Liz Ohanesian has a thorough report on the good and the bad:
What Comikaze has in its favor is that they immediately marketed the event as a pop culture convention. They’ve given themselves the freedom to experiment with different types of programming without alienating people, something that has been an issue for conventions that began their life in a smaller niche. But they haven’t had that long gestation period that so many cons have had before they got big. When I covered the inaugural event last year, I noted that the biggest problem was the amount of space available for the convention. This year, the issue was with the pre-sale line. Both of those instances could be linked to simply being unprepared for the volume of people who want to attend the convention. It’s something that Comikaze’s team will need to resolve to reach the next level.
Apparently there were some problems with the line for pre-sales, but organizers moved quickly to apologize. In any event, the idea of too many people showing up for a convention in downtown LA is a novel one—it’s been a very hard market to crack—and props to the organizers for putting together a show that taps into the current craze for comic-con.
There were also some more specific criticisms, including the common one that attendees spending a lot of money on nerdlebrity autographs leaves little to buy comics.
This piece also brings up another element that has caused some chatter on the con circuit: the dates for 2013′s Comikaze have been announced as November 1-3, which is the usual date for the Long Beach Comic Con. According to scuttlebutt, this was a deliberate positioning, and the Long Beach show is looking for different dates next year.

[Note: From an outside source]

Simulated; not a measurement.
{"formula": "NpI3Cl", "space_group": "Cmcm", "property": "electric field gradients and quadrupole couplings", "method": {"name": "r²SCAN+rVV10", "program": "dft", "known_error": "In our tests on 74 crystals, none a known magnet or with a U, 83 quadrupole couplings lay typically 10% from the measured ones, but small ones can be far off, and in four salts with nearly degenerate d orbitals Fe's Mössbauer splittings were mostly 1.6 to 3 times too large."}, "notes": ["The gradients are for atoms at rest. Vzz is the tensor's principal value of largest size. A coupling is the size of eQVzz/h, for the isotope's tabulated quadrupole moment Q (Stone, IAEA, INDC(NDS)-0833, 2021). A site's number counts its element's sites in the structure's order.", "Spin–orbit coupling is left out, which can move the gradients at and beside Np and I. In our tests it moved some heavy elements' by next to nothing, and Bi's in Bi₂Se₃ by over half.", "The gradients are those of the magnetic state, whose order, uneven filling of the orbitals or slight distortion can give a site a gradient or an asymmetry that the structure's symmetry forbids. Where it makes a site's atoms differ, the largest is given. An NQR line leaves out the hyperfine field of that order, which would split it.", "The remaining notes are on the crystal's structure and ground state.", "A partly filled 5f shell has several states in r²SCAN, and a calculation can end in one that is up to 0.1 eV per atom above the lowest, with another gap and another ranking of the magnetic orders.", "The ground state's moments on neptunium are the spins alone, without the orbital moments that spin–orbit coupling brings. The real moments on neptunium, and their order, may be quite different, or they may vanish.", "r²SCAN puts the filled 5f levels of neptunium too high and the empty ones too low, so the real gap may be much wider than r²SCAN's, as it was by 1.5 to 2 eV in our tests of three dioxides.", "With spin–orbit coupling a gap in r²SCAN+rVV10 is usually too narrow, so it needn't be nearer the real one than the gap without.", "r²SCAN+rVV10 can choose the wrong magnetic order, or give one to a crystal that really has none."], "caution": "The crystal's structure or ground state is in some doubt; see the notes after the results.", "structure": {"cell": {"a": 4.399, "b": 17.022, "c": 11.018}, "sites": [["Np", "4c", 0, 0.1238, 0.25], ["I", "4c", 0, 0.9535, 0.25], ["I", "8f", 0, 0.3759, 0.5555], ["Cl", "4c", 0, 0.2698, 0.25]], "relaxed_in": "r²SCAN+rVV10", "starting_structure": "a calculated one from the Alexandria database"}, "values": {"sites": {"Np": {"Vzz_1e21_V_per_m2": null}, "I1": {"Vzz_1e21_V_per_m2": 16.4, "asymmetry": 0.03, "isotope": "127I", "quadrupole_coupling_size_MHz": 273, "highest_NQR_line_MHz": 82.0}, "I2": {"Vzz_1e21_V_per_m2": -22.7, "asymmetry": 0.18, "isotope": "127I", "quadrupole_coupling_size_MHz": 377, "highest_NQR_line_MHz": 113}, "Cl": {"Vzz_1e21_V_per_m2": 3.84, "asymmetry": 0.19, "Vzz_axis": "along b (towards a neighbouring Np)", "isotope": "35Cl", "quadrupole_coupling_size_MHz": 7.59, "highest_NQR_line_MHz": 3.82}}}, "ground_state": {"method": "r²SCAN+rVV10", "program": "dft", "energy_above_hull_meV_per_atom": 83, "magnetic_order": "antiferromagnetic", "kind_of_order_is_decided_in_this_method": false}, "notes_on_the_results": {"notes": ["In 10²¹ V/m², Vzz comes out as −30.3 (asymmetry 0.08) at Np. That isn't given as a value, since the f shell may be partly filled, and this calculation can't be relied on for which of its orbitals are filled.", "By Löwdin's projections, Cl's p orbital along the axis of Vzz holds 1.68 electrons, and the two across it 1.80 each on average. These counts move charge from anions to cations, so they compare only between sites with like neighbours, and to about 0.03 electron. In our tests an imbalance of under 0.2 electron followed the gradient poorly.", "The remaining notes are on the crystal's structure and ground state.", "The ground state's band edges weren't searched for again with spin–orbit coupling, so its gap with that may be too wide.", "Its orders lie further apart than couplings of spins could put them, mostly by their fillings of the 5f orbitals, so the order is in doubt."]}, "run_times": {"this_property": ["r²SCAN+rVV10 single point with electric field gradients (20 atoms, 96 k-points, spin-polarised): 6.8 min on 16 vCPUs (Intel Xeon).", "r²SCAN+rVV10 single point (20 atoms, 96 k-points, spin-polarised): 4.4 min on 16 vCPUs (Intel Xeon).", "Together these used 3.0 vCPU-hours."]}}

We’re not in the know about West Coast show runner rivalries, or why Comikaze moved its dates to a more direct competition with an existing show. It seems to be pretty hard to throw a comic-con that’s a total flop these days, and even with the endemic problems with the LA scene (parking, hotels, transportation, competition from sunlight) it would seem like there’s enough enthusiasm to go around, so the need for aggressive scheduling isn’t that apparent. It’s not like everyone’s fighting over the same penny on the floor.